Discover is pretty transparent about its policies. The US-based customer support is a huge plus, and Discover doesn’t charge any fees on the loan — not even a late fee for borrowers who miss a payment.

Unfortunately, Discover falls short where most other bar study loans fall short: the interest rates offered are pretty lousy.

As a result, going to Discover for a bar study loan is a viable option, but borrowers should also be shopping around.

Discover Bar Study Loan Basics

In order to be eligible for a Discover Bar Study Loan, law students must either be in their final year of school or have graduated within the past 6 months.

Loan amounts range from $1,000 on the low-end to a maximum of $16,000.

Once the loan is issued, the borrower is either issued a check directly or the money is deposited into the borrower’s account.

Discover advertises zero fees. Like most bar study loan companies, that means no loan origination fees or late fees. Where discover is a little different is that they don’t charge late fees. This feature will come in handy to borrowers who have issues setting up an automatic withdrawal or who miss a deadline by a few days.

Loans are all on a 20-year repayment term and interest rates range from 3.87% to 10.87% on the variable-rate loans. Fixed-rate loans start at 5.49% and can be as high as 11.99%.

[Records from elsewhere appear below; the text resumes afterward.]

Al 10.305 8.272 10.16
O 1.593 7.613 10.329
O 9.011 7.104 10.36
O 7.605 2.534 10.503
O 2.728 4.054 10.619
Al 0.226 0.58 10.739
O 4.096 6.629 10.674
Al 0.954 4.024 10.781
O 1.936 10.629 10.955
O 7.274 5.504 11.122
Al 5.875 6.843 11.183
O 9.971 9.604 11.252
Al 4.009 4.947 11.604
Al 8.872 5.958 11.724
Al 5.962 10.139 11.67
O 10.047 4.581 11.968
Al 8.076 1.801 12.056
Al 1.971 7.249 12.081
O 9.807 1.38 12.176
O 6.378 8.4 12.16
O 7.206 0.382 12.483
O 2.455 5.62 12.562
O 5.228 5.972 12.618
O 4.454 10.523 12.555
O 4.523 3.563 12.742
O 0.257 7.446 12.716
Al 2.562 10.373 12.734
Al 10.046 9.144 12.903
O 2.753 8.478 13.065
O 2.25 1.477 13.203
O 7.624 3.055 13.2
O 0.864 10.213 13.531
O 8.591 5.972 13.569
Al 0.415 1.206 13.658
Al 3.452 2.595 13.728
Al 5.999 3.273 13.783
Al 9.654 4.429 13.815
Al 7.042 8.464 13.812
O 8.787 8.644 14.028
Al 5.039 0.149 14.256
O 0.236 2.921 14.318
Al 2.271 5.326 14.304
Al 5.108 6.105 14.313
O 4.97 1.885 14.479
Al 9.975 7.065 14.522
H 1.153 3.244 14.648
O 0.567 5.528 14.553
O 6.41 9.905 14.698
O 3.303 10.214 14.727
O 9.357 0.875 14.808
O 2.617 3.7 14.798
O 6.462 7.145 14.843
O 6.006 4.674 14.883
O 3.471 6.534 14.86
Al 2.795 8.306 14.938
Al 7.56 5.596 15.251
O 0.993 8.084 15.304
Al 7.942 0.016 15.421
H 2.931 0.063 15.414
O 8.65 4.15 15.355
Al 9.064 2.464 15.661
O 7.423 1.67 15.972
O 9.03 6.653 16.041
H 0.736 8.677 16.03
H 2.406 2.327 16.094
O 2.111 1.424 16.325
H 6.113 8.047 16.377
H 6.713 1.884 16.585
O 3.376 8.506 16.598
O 8.322 9.805 16.815
O 4.938 10.672 16.935
O 10.076 2.41 17.099
H 4.439 0.684 17.249
O 7.139 5.803 17.248
O 5.933 8.261 17.317
H 7.603 9.393 17.311
H 9.817 10.27 17.351
Si 0.909 1.375 17.5
H 1.816 4.134 17.471
H 4.191 4.887 17.492
H 6.487 6.505 17.463
Si 4.525 9.138 17.501
O 0.411 10.503 17.457
Si 8.753 6.221 17.594
H 9.702 4.042 17.683
H 3.116 6.232 17.874
O 5.847 2.872 17.971
O 9.356 4.806 18.204
C 3.477 5.264 18.23
H 3.585 2.536 18.308
H 9.077 8.487 18.347
C 2.337 4.273 18.428
C 6.639 3.278 18.707
H 0.929 7.341 18.673
C 9.135 7.518 18.841
C 2.805 2.925 18.969
C 1.689 1.883 19.113
H 1.588 4.689 19.111
H 4.02 5.427 19.167
C 4.167 9.23 19.306
H 3.194 9.718 19.439
C 0.17 7.36 19.466
H 2.084 0.983 19.598
H 8.371 7.53 19.622
H 5.435 0.286 19.746
O 8.887 0.756 19.747
H 4.037 8.208 19.685
C 8.713 1.89 19.773
H 0.916 2.264 19.789
H 3.293 3.086 19.938
H 0.527 9.431 19.91
H 6.227 9.471 19.918
Mo 8.074 3.816 19.999
H 0.237 6.396 19.978
C 5.26 9.952 20.108
C 7.038 5.521 20.433
C 0.509 8.479 20.45
O 6.33 6.37 20.745
H 1.524 8.306 20.82
C 9.624 4.233 21.313
H 8.91 8.863 21.319
C 7.026 3.047 21.453
H 3.894 1.095 21.626
C 9.913 8.567 21.63
C 5.006 9.981 21.614
H 2.851 10.315 21.607
C 3.836 0.07 22.003
H 4.926 8.951 21.98
O 0.098 4.401 22.07
H 9.836 7.606 22.147
H 5.877 10.421 22.108
O 6.39 2.591 22.301
H 10.255 9.307 22.356
H 3.728 0.126 23.087

O 8.757 5.293 7.697
O 4.157 6.887 7.697
O -0.442 8.48 7.697
O -5.042 10.073 7.697
O -0.869 1.538 8.291
O 7.41 3.131 8.291
O 2.81 4.724 8.291
O -1.789 6.317 8.291
O 6.49 7.911 8.291
O 1.891 9.504 8.291
O -2.709 11.097 8.291
Si 10.744 0.739 8.89
Si 6.144 2.333 8.89
Si 1.545 3.926 8.89
Si -3.054 5.519 8.89
Si 5.225 7.113 8.89
Si 0.625 8.706 8.89
Si -3.974 10.299 8.89
O 6.711 0.92 9.424
O 2.028 2.52 9.525
O 10.278 4.108 9.511
O 5.68 5.685 9.483
O 1.071 7.284 9.498
O -3.469 8.889 9.476
O 4.797 10.485 9.506
O 10.036 1.573 10.077
O 5.462 3.147 10.103
O 0.819 4.755 10.071
O 9.152 6.386 10.098
O 4.553 7.954 10.096
O -0.062 9.546 10.081
O -4.659 11.125 10.099
Si -0.084 11.059 10.624
Si 1.716 1.464 10.714
Si 9.979 3.056 10.705
Si 5.39 4.649 10.69
Si 0.765 6.238 10.691
Si -3.755 7.883 10.704
Si 4.492 9.446 10.708
O 4.862 0.224 11.131
O 0.239 1.663 11.333
O 3.914 4.837 11.322
O 3.017 9.668 11.33
O 8.513 3.263 11.353
O -0.686 6.445 11.375
O 7.705 8.205 11.399
O 7.413 0.092 11.831
O -1.772 3.26 11.844
O 6.514 4.893 11.824
O 1.888 6.441 11.829
O -2.624 8.136 11.845
O 2.807 1.628 11.901
O 5.6 9.653 11.875
Si 4.18 0.944 12.404
Si -0.471 2.558 12.482
Si 7.807 4.188 12.484
Si 3.192 5.741 12.455
Si -1.37 7.363 12.517
Si 2.303 10.581 12.462
Si 6.858 8.925 12.568
O 9.773 0.556 12.96
O 0.598 3.652 12.989
O 8.89 5.264 12.995
O 4.222 6.844 12.98
O -0.308 8.454 13.049
O 5.148 2.05 13.053
H -2.587 10.071 13.158
O -5.112 9.97 13.443
O -2.48 10.952 13.54
O 6.434 7.866 13.69
O -0.879 1.679 13.772
O 7.335 3.335 13.771
O 2.776 4.883 13.757
O -1.875 6.555 13.812
O 1.901 9.7 13.757
Si 10.726 0.802 14.259
Si 6.13 2.396 14.297
Si 1.51 4.028 14.271
Si -3.066 5.561 14.305
Si 5.156 7.088 14.283
Si 0.673 8.801 14.294
O -2.196 4.304 14.858
O 4.953 10.638 14.88
O 6.94 1.161 14.955
O 2.259 2.796 15.012
O 5.852 5.815 14.978
O 1.407 7.539 14.984
Si -4.73 9.913 15.005
H 10.275 3.463 15.15
H 4.534 9.798 15.142
H 6.559 0.291 15.185
H -0.368 4.753 15.229
H 5.445 4.964 15.231
H 0.98 6.681 15.183
F -3.347 9.185 15.231
H 8.903 1.549 15.31
O 9.862 1.715 15.308
H 1.798 2.01 15.323
H 4.252 3.046 15.323
O 0.591 4.942 15.266
H 3.328 7.844 15.294
O 4.287 8.017 15.308
O 5.208 3.219 15.37
H 7.93 6.161 15.354
O 8.892 6.237 15.442
H -1.141 9.594 15.358
O -0.184 9.71 15.357
F 1.825 0.217 15.591
F 7.147 9.165 15.944

N 4.652 7.349 12.335
N 11.336 7.348 12.341
N 0.668 8.673 12.328
N 7.347 8.681 12.343
N 3.357 10.011 12.342
N 10.038 10.015 12.341
N 6.001 11.353 12.33
N 12.682 11.355 12.337
Ti 4.004 12.024 12.257
N 2.024 12.69 12.329
N 8.69 12.698 12.333
Ti 12.041 2.655 12.405
N 3.343 3.336 12.39
Ti 8.044 4.016 12.514
Ti 6.65 6.668 12.514
Ti 1.363 10.673 12.533
Ti 8.039 10.687 12.525
Ti 6.669 13.345 12.477
Ti 13.348 13.335 12.512
Ti 13.339 6.667 12.574
H 12.035 2.667 14.147
H 4.743 4.736 14.253
N 6.466 0.189 14.428
H 9.937 2.037 14.386
H 9.617 8.618 14.449
N 13.293 0.124 14.489
N 8.045 3.936 14.474
H 11.57 4.677 14.515
N 6.56 6.711 14.513
N 13.284 6.766 14.52
H 2.977 8.565 14.453
N 1.315 10.661 14.489
N 8.025 10.772 14.487
H 11.847 11.228 14.618
H 0.346 1.024 14.725
H 6.929 1.047 14.721
H 0.901 11.535 14.809
H 7.609 11.656 14.793
H 7.557 4.727 14.888
H 7.238 7.357 14.915
H 0.601 7.454 14.854
C 9.146 1.873 15.122
H 5.461 11.206 15.121
C 4.811 5.173 15.245
C 5.318 13.351 15.169
C 8.216 2.909 15.365
C 2.48 8.742 15.407
C 9.116 8.801 15.399
H 4.911 2.089 15.454
C 11.652 5.212 15.457
C 5.795 6.153 15.503
C 1.624 9.85 15.545
C 8.319 9.956 15.542
C 11.862 11.809 15.535
C 4.876 12.052 15.466
C 12.56 6.276 15.586
C 12.599 13.011 15.575
C 4.572 1.078 15.669
H 9.981 0.021 15.791
C 9.256 0.797 15.995
H 3.292 3.879 16.003
C 4.046 4.615 16.26
H 3.532 7.147 16.347
H 10.051 7.118 16.325
C 3.806 11.858 16.329
H 10.331 3.85 16.437
C 3.463 0.867 16.474
C 2.865 7.981 16.499
C 9.43 7.99 16.479
C 7.462 2.844 16.554
C 10.99 4.7 16.565
H 10.726 10.363 16.627
H 3.558 10.852 16.633
C 11.247 11.31 16.676
C 12.641 0.346 16.804
H 13.177 1.289 16.849
H 6.762 3.644 16.775
C 1.159 10.137 16.848
C 7.854 10.252 16.843
C 3.081 12.933 16.826
H 2.91 1.718 16.86
C 5.985 6.508 16.859
C 12.737 6.828 16.871
H 0.056 7.662 16.989
H 0.504 10.987 16.991
H 7.243 11.138 16.984
C 8.464 0.722 17.133
H 6.736 7.252 17.099
C 7.584 1.765 17.415
H 2.238 12.768 17.485
C 4.252 4.979 17.584
C 11.189 5.243 17.828
C 2.424 8.3 17.776
C 8.969 8.308 17.753
H 8.558 13.235 17.804
C 5.242 5.922 17.868
C 1.568 9.389 17.937
C 8.182 9.447 17.92
C 11.317 11.998 17.881
C 12.01 13.207 17.929
C 12.068 6.316 17.968
H 6.972 1.734 18.309
H 3.659 4.54 18.377
H 2.738 7.706 18.625
H 9.224 7.676 18.594
H 10.673 4.832 18.688
H 10.834 11.6 18.765
H 12.057 0.412 18.854
H 5.427 6.218 18.894
H 12.234 6.764 18.942
H 1.207 9.657 18.924
H 7.814 9.71 18.906

Relaxed structures: BaZnAsF

One point defect at a time was put into BaZnAsF: Zn vacancy; As vacancy; Ba interstitial. The perfect cell has 32 atoms. Its lattice was held, and the atoms relaxed.

A neutral Zn vacancy in BaZnAsF (P4/nmm), 32-atom cell, spin-polarized, relaxed in PBEsol:
{"group": "I-4m2", "cell": {"a": 8.387, "c": 18.806}, "sites": [["As", "8i", 0, 0.2491, 0.326], ["As", "8i", 0, 0.2499, 0.8276], ["Ba", "8i", 0, 0.2497, 0.083], ["Ba", "8i", 0, 0.2502, 0.582], ["F", "2a", 0, 0, 0], ["F", "2b", 0, 0, 0.5], ["F", "4f", 0, 0.5, 0.0013], ["F", "8g", 0.2497, 0.2497, 0], ["Zn", "2d", 0, 0.5, 0.75], ["Zn", "4e", 0, 0, 0.2519], ["Zn", "8h", 0.2429, 0.2571, 0.25]]}

A neutral As vacancy in BaZnAsF (P4/nmm), 32-atom cell, relaxed in PBEsol:
{"group": "I4mm", "cell": {"a": 8.387, "c": 18.806}, "sites": [["As", "2a", 0, 0, 0.9229], ["As", "4b", 0, 0.5, 0.4218], ["As", "8c", 0.2478, 0.2478, 0.5766], ["Ba", "2a", 0, 0, 0.168], ["Ba", "2a", 0, 0, 0.6672], ["Ba", "4b", 0, 0.5, 0.1682], ["Ba", "8c", 0.2465, 0.2465, 0.8343], ["F", "8d", 0, 0.2464, 0.253], ["F", "8d", 0, 0.2495, 0.7503], ["Zn", "8d", 0, 0.2348, 0.4956], ["Zn", "8d", 0, 0.2525, 0.0004]]}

Discover also has an “aggregate loan limit” for their bar study loans. This loan limit is a cap on the total amount of existing student debt that a borrow can have. However, this isn’t one single limit. The aggregate loan limit is adjusted according to application factors such as the borrower’s credit score.

Finally, Discover does not have a cosigner release policy. That means cosigners are attached to the loan until it is paid in full. Not being able to be released from the loan is definitely a negative, but the cosigner release policies are often more myth than reality with other lenders, so Discover gets points for being upfront with borrowers.

Comparing Discover to Other Bar Study Lenders

All bar study loans seem to suffer from high interest rates, and Discover is no exception.

The rates with Discover start slightly higher than the rates with PNC and Sallie Mae, but they are better than the rates offered by Wells Fargo.

PNC has slightly better advertised interest rates than Discover, but the PNC repayment period is 15 years compared to the 20 with Discover. This means monthly payments could be lower with Discover, even if PNC has a better rate.

Sallie Mae also advertises slightly better rates than Discover, but again, for shorter loans. We also think Discover has a much better customer service reputation than Discover.

However, it is important for law students and recent graduates not to limit themselves to bar study loans.

Personal Loans vs. Bar Study Loans vs. Student Loans

In reality, a bar study loan is just a personal loan with a couple of extra requirements.

A bar study loan is not a student loan and the rules that apply to student loans do not apply to bar study loans. For example, student loans get special treatment in bankruptcy, but bar study loans and personal loans are treated like all other forms of debt.

Many future lawyers limit themselves exclusively to bar study loans, and it could be to their detriment. Just because a loan is designed for a single purpose does not mean it is the best choice.

A traditional personal loan could be the best option for paying for bar prep.  Some personal loan lenders have rates starting below 6%. Because the personal loan marketplace has more lenders, it is also more competitive. This could explain why some borrowers are able to find better rates with a traditional personal loan over a bar study loan.

Discover Bar Study Repayment Strategy

On the very low end of the Discover interest rate spectrum, the rates are pretty good for a 20-year loan.

However, even on the low end, the rates are still too high to carry long-term. Borrowers should have a plan to quickly repay the debt after taking the bar. Odds are pretty good that the bar study loan interest rates will be higher than the interest rates on existing student loans. The options to refinance are bar student loans are also very limited.

Borrowers who are offered rates on the high end of the Discover spectrum should only use the loan as a last resort. Repayment of high-interest bar study debt should be a priority.

Final Thoughts

Despite the name, a bar study loan isn’t always the best option to pay for bar study.

That being said, Discover is one of the best bar study lenders available.

Ultimately, the best choice will depend upon the actual interest rates offered. Law students and recent grads may be busy, but shopping around to find the lowest possible interest rates for their bar study needs is time well spent. We think Discover merits consideration, but it should only be part of the investigation.